Concrete pumping firm warned over threat to make workers redundant
A Boral subsidiary risks being excluded from tendering for federal-funded construction work if it breaches the building code.
Boral subsidiary De Martin & Gasparini risks being excluded from tendering for commonwealth-funded construction work if it commits a further breach of the federal building code.
Jobs and Industrial Relations Minister Kelly O’Dwyer issued a “formal warning” this week to the NSW concrete pumping and placement company after the Federal Court found in September that it unlawfully threatened to make 100 workers redundant.
Ordering DMG to pay $30,000 to the construction union, Federal Court judge Michael Wigney found the company’s threat to make the workers redundant was designed to instil fear in the workforce.
The minister’s warning means DMG risks being excluded from tendering for Commonwealth-funded building work for another code breach.
Australian Building and Construction Commission head Stephen McBurney said it was imperative that all industry participants complied with the law.
“Workplace laws are there to protect all building industry participants equally, whether they are workers, employers or unions,” Mr McBurney said.
“In this instance, the contravention of the law also constitutes a breach of the 2016 Code. Companies that do not abide by the law run the very real risk of being excluded from tendering for commonwealth-funded work.”
But the Construction Forestry Maritime Mining and Energy Union, which initiated the Federal Court action against DMG, criticised the ABCC for not taking its own legal action against the company.
“The ABCC saw Boral breaking the law right in front of their eyes and did nothing,” said Dave Noonan, the national secretary of the union’s construction division.
He said the ABCC was interested in pursuing only unions and not employers.
DMG threatened to make the workers redundant after a majority of them voted down changes to an enterprise agreement that the company sought to be compliant with the federal building code.
Companies that were not compliant could not bid for commonwealth building work.
Justice Wigney found the breach of the Fair Work Act, which carried a maximum $63,000 penalty, was “very serious”.
“There could be little doubt that De Martin & Gasparini was put in the unenviable position that it and its related companies would be unable to perform commonwealth government-funded building work after 1 September 2017 if it was unable to vary the enterprise agreement,’’ he said.

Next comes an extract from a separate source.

"H118": 0.62}, "gap_eV": {"r²SCAN+rVV10": 6.48, "HSE06-D3(BJ)": 7.47}, "band_edges_from_the_vacuum_eV": {"r²SCAN+rVV10": {"highest_filled": -7.73, "lowest_empty": -1.25}, "HSE06-D3(BJ)": {"highest_filled": -8.62, "lowest_empty": -1.15}}, "dipole_e_Å": 0.34}, {"state": "the arriving gas", "is": "a molecule of InC₃H₉", "lengths_Å": {"In119–C124": 2.17}, "bonded_neighbours_Å": {"In119": "C120 2.17, C124 2.17, C128 2.17", "C124": "H125 1.09, H126 1.09, H127 1.09, In119 2.17"}, "bader_charges_e": {"In119": 1.23, "C124": -0.38}, "homo_lumo_gap_eV": {"r²SCAN+rVV10": 4.75, "HSE06-D3(BJ)": 5.39}}, {"state": "the path's start", "is": "a minimum", "energy_eV": -0.95, "lengths_Å": {"H118–C124": 3.19, "In119–O117": 2.42, "O117–H118": 0.96, "In119–C124": 2.18}, "bonded_neighbours_Å": {"O117": "H118 0.96, Hf110 1.99, In119 2.42", "H118": "O117 0.96", "In119": "C120 2.17, C124 2.18, C128 2.19, O117 2.42", "C124": "H125 1.09, H126 1.09, H127 1.09, In119 2.18"}, "bader_charges_e": {"O117": -1.27, "H118": 0.6, "In119": 1.31, "C124": -0.38, "sum over the atoms from the gas": 0.0}, "gap_eV": {"r²SCAN+rVV10": 4.19, "HSE06-D3(BJ)": 4.8}, "dipole_e_Å": 0.22}, {"state": "the saddle", "is": "a saddle", "energy_eV": -0.32, "lengths_Å": {"H118–C124": 1.47, "In119–O117": 2.33, "O117–H118": 1.17, "In119–C124": 2.4}, "angles_deg": {"O117–H118–C124": 171, "In119–C124–H118": 59, "H118–O117–In119": 63, "C124–In119–O117": 68}, "imaginary_wavenumber_per_cm": 1096, "bonded_neighbours_Å": {"O117": "H118 1.17, Hf110 1.90, In119 2.33", "H118": "O117 1.17, In119 2.07", "In119": "H118 2.07, C120 2.13, C128 2.15, C124 2.40, O117 2.33", "C124": "H125 1.09, H127 1.09, H126 1.10, In119 2.40"}, "bader_charges_e": {"O117": -1.28, "H118": 0.5, "In119": 1.36, "C124": -0.45}, "gap_eV": {"r²SCAN+rVV10": 4.73, "HSE06-D3(BJ)": 5.42}, "dipole_e_Å": 0.24}, {"state": "the path's end", "is": "a minimum", "energy_eV": -1.72, "lengths_Å": {"H118–C124": 1.09, "In119–O117": 2.1, "O117–H118": 2.71, "In119–C124": 3.27}, "bonded_neighbours_Å": {"O117": "Hf110 1.87, In119 2.10", "H118": "C124 1.09", "In119": "O117 2.10, C120 2.13, C128 2.14", "C124": "H125 1.09, H127 1.09, H126 1.09, H118 1.09"}, "bader_charges_e": {"O117": -1.25, "H118": 0.01, "In119": 1.41, "C124": -0.01}, "gap_eV": {"r²SCAN+rVV10": 5.05, "HSE06-D3(BJ)": 5.78}, "dipole_e_Å": 0.24}, {"state": "the surface after the step", "is": "a minimum", "lengths_Å": {"In119–O117": 2.1}, "bonded_neighbours_Å": {"O117": "Hf110 1.86, In119 2.10", "In119": "O117 2.10, C120 2.13, C128 2.14"}, "bader_charges_e": {"O117": -1.24, "In119": 1.41}, "gap_eV": {"r²SCAN+rVV10": 5.05, "HSE06-D3(BJ)": 5.79}, "band_edges_from_the_vacuum_eV": {"r²SCAN+rVV10": {"highest_filled": -6.61, "lowest_empty": -1.56}, "HSE06-D3(BJ)": {"highest_filled": -7.18, "lowest_empty": -1.39}}, "dipole_e_Å": 0.12}, {"state": "the leaving gas", "is": "a molecule of CH₄", "lengths_Å": {"H118–C124": 1.09}, "bonded_neighbours_Å": {"H118": "C124 1.09", "C124": "H118 1.09, H127 1.09, H125 1.09, H126 1.09"}, "bader_charges_e":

“That would, undoubtedly, have been financially and commercially very damaging, if not almost catastrophic, not only for De Martin & Gasparini, but also Boral and its related companies.

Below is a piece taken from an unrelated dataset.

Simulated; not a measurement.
{"formula": "PdVTe4", "space_group": "Cm", "property": "one free layer's structure and bands, and the energy to peel it off the crystal", "method": {"name": "r²SCAN+rVV10", "program": "dft", "known_error": "Layers with moments or a Hubbard U are all but untested against measurement, and in our tests of r²SCAN+rVV10 on others its exfoliation energies lay within the wide scatter of measurements for three crystals and 35% under the one measurement for a fourth, and of gapless layers only graphene has been compared, whose work function it put 0.3 eV too low."}, "notes": ["Energies are for each Å² that the layer has in the crystal.", "The layer is polar, so its work functions are for its lower face and then its upper one, by the heights in its structure.", "The layer's values leave out spin–orbit coupling.", "The free layer keeps the order of spins that it has within the crystal, though the crystal as a whole is antiferromagnetic, and no other was tried.", "r²SCAN can give a metal moments that the real one lacks, so the layer's may be false, and so may the bands that it has with them.", "The shortest contact between the crystal's layers is Te–Te.", "The layer was relaxed with about 14 Å of vacuum between its images, keeping its symmetry, and wasn't tested for distortions or unstable vibrations. Its cell is converged to about 0.3% by its stress, with any steps made between relaxations in fixed cells.", "The space group and the ground state are the bulk crystal's, as are the sizes of the errors in the later notes, though their warnings about the method hold for the layer too.", "The remaining notes are on the crystal's structure and ground state.", "r²SCAN+rVV10 can give a metal moments that are too large, or that the real one lacks, and can choose the wrong order."], "caution": "Some of these results are doubtful; see the notes after them.", "values": {"exfoliation_energy_meV_per_Å2": 24.5, "exfoliation_energy_meV_per_atom": 101, "layer_band_gap_eV": 0.0, "layer_states_at_fermi_level_per_eV_per_atom": 0.22, "layer_band_overlap_eV": 0.63, "layer_work_function_eV": [4.88, 4.77], "layer_step_in_vacuum_level_eV": 0.11, "layer_magnetic_order": "ferromagnetic", "layer_net_moment_μB_per_formula_unit": 1.1, "layer_thickness_between_outermost_nuclei_Å": 3.72, "layer_strain_when_freed_percent": {"least": -2.1, "greatest": -2.0}, "layer_spacing_in_the_crystal_Å": 6.19, "shortest_contact_between_layers_Å": 3.66}, "structure": {"free_layer": {"layer_group_in_its_standard_setting": "pm11", "cell": {"a": 3.808, "b": 6.263, "gamma": 90.0}, "columns": ["element", "x", "y", "height_Å", "moment_within_its_sphere_μB"], "atoms": [["Pd", 0.0, 0.0715, 0.062, 0.04], ["V", 0.5, 0.6634, -0.049, -1.4], ["Te", 0.0, 0.7567, -1.858, 0.1], ["Te", 0.5, 0.2775, -1.325, 0.05], ["Te", 0.0, 0.451, 1.413, 0.07], ["Te", 0.5, 0.9347, 1.858, 0.06]], "relaxed_in": "r²SCAN+rVV10"}, "bulk_crystal": {"cell": {"a": 13.533, "b": 3.884, "c": 6.398, "beta": 113.75}, "sites": [["Pd", "2a", 0, 0, 0], ["V", "2a", 0.4866, 0, 0.5815], ["Te", "2a", 0.0982, 0, 0.4632], ["Te", "2a", 0.3899, 0, 0.1095], ["Te", "2a", 0.6423, 0, 0.98], ["Te", "2a", 0.8467, 0, 0.5663]], "relaxed_in": "r²SCAN+rVV10", "starting_structure": "a calculated one from the Alexandria database"}}, "ground_state": {"method": "r²SCAN+rVV10", "program": "dft", "energy_above_hull_meV_per_atom": 93, "magnetic_order": "antiferromagnetic"}, "notes_on_the_results": {"notes": ["The layer's bands overlap only slightly, and the method makes gaps too narrow, so the real layer may have one."]}, "run_times": {"this_property": ["r²SCAN+rVV10 single point, 12 runs (spin-polarised): from 16 s (6 atoms, 135 k-points, cell with vacuum) to 2.7 min (12 atoms, 756 k-points) on 16 vCPUs (AMD EPYC), summing to 21 min.", "r²SCAN+rVV10 relaxation in a fixed cell, 5 runs (6 atoms, 126 k-points, spin-polarised, cell with vacuum): from 24 s (5 steps) to 30 s (6 steps) on 16 vCPUs (AMD EPYC), summing to 2.2 min.", "r²SCAN+rVV10 single point with band energies, 3 runs (6 atoms, 135 k-points, spin-polarised, cell with vacuum): from 23 s (bands at 38 k-points) to 32 s (bands at 176 k-points) on 16 vCPUs (AMD EPYC), summing to 79 s.", "Together these used 6.6 vCPU-hours."]}}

“De Martin & Gasparini was effectively put in that difficult position through no fault of its own. The Enterprise Agreement had been negotiated and entered into well before the Code was finalised.”

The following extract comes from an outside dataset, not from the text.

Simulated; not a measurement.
{"formula": "C20H8N2S4", "space_group": "P2_1/c", "property": "Bader charges", "method": {"name": "r²SCAN+rVV10, with Bader's analysis of the density", "program": "our DFT code", "known_error": "In our tests on over 100 crystals, our DFT code's and VASP's mean charges of an element differed by 0.01 e in the median, and by about 0.3 e at most, in perchlorates, where our DFT code's match a calculation with all the electrons."}, "notes": ["Sites are numbered by element in the order of the structure's list, and are given only where an element's atoms differ by 0.05 e or more.", "A Bader charge is not an oxidation state: in a salt it's usually smaller, and in an alloy it also counts how the atoms share the space.", "Our own script averages the atoms' charges, and gives any maximum of the density on a bond between two like atoms of a non-metal or metalloid to those atoms.", "The remaining notes are on the crystal's structure and ground state.", "In a crystal of molecules, the gap in r²SCAN+rVV10 was typically 35 to 45% narrower than by G₀W₀ in our tests."], "structure": {"cell": {"a": 11.116, "b": 4.994, "c": 17.524, "beta": 126.92}, "sites": [["C", "4e", 0.0472, 0.0476, 0.3789], ["C", "4e", 0.0708, 0.6769, 0.4813], ["C", "4e", 0.0909, 0.1554, 0.0774], ["C", "4e", 0.1132, 0.5267, 0.1792], ["C", "4e", 0.1341, 0.6286, 0.9556], ["C", "4e", 0.1372, 0.2734, 0.8697], ["C", "4e", 0.1771, 0.1705, 0.6572], ["C", "4e", 0.2238, 0.6785, 0.2607], ["C", "4e", 0.2875, 0.1827, 0.4372], ["C", "4e", 0.3662, 0.5934, 0.2986], ["H", "4e", 0.0929, 0.1185, 0.8161], ["H", "4e", 0.1995, 0.6564, 0.7896], ["H", "4e", 0.3796, 0.2892, 0.4459], ["H", "4e", 0.4716, 0.674, 0.3592], ["N", "4e", 0.1587, 0.5213, 0.5576], ["S", "4e", 0.3236, 0.5744, 0.0138], ["S", "4e", 0.3701, 0.169, 0.7369]], "relaxed_in": "r²SCAN+rVV10", "starting_structure": "a measured one from the Crystallography Open Database"}, "values": {"mean_charges_e": {"C": 0.03, "H": 0.1, "N": -1.27, "S": 0.3}, "charges_of_unlike_sites_e": {"C1": 0.01, "C2": 0.62, "C3": 0.61, "C4": 0.02, "C5": -0.22, "C6": 0.0, "C7": -0.22, "C8": 0.0, "C9": -0.27, "C10": -0.27, "S1": 0.28, "S2": 0.33}, "mean_basin_volumes_Å3": {"C": 10.1, "H": 6.6, "N": 15.9, "S": 25.5}}, "ground_state": {"method": "r²SCAN+rVV10", "program": "our DFT code", "energy_above_hull_meV_per_atom": 227, "magnetic_order": "none"}, "run_times": {"this_property": ["Our DFT code, r²SCAN+rVV10 single point with Bader charges (68 atoms, 60 k-points): 59 s on 16 vCPUs (Intel Xeon)."]}}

Justice Wigney said the difficult position that DMG “found itself in did not, and does not, excuse or justify the unlawful action it ultimately took”.
“It does, however, tend to explain it. The action was, in a sense, an ill-conceived, poorly considered and rather desperate response to the difficult circumstances. that De Martin & Gasparini found itself in.’’
As events transpired, the impugned actions taken by DMG were ultimately unnecessary as the parties agreed on changes to make the agreement code compliant before September last year.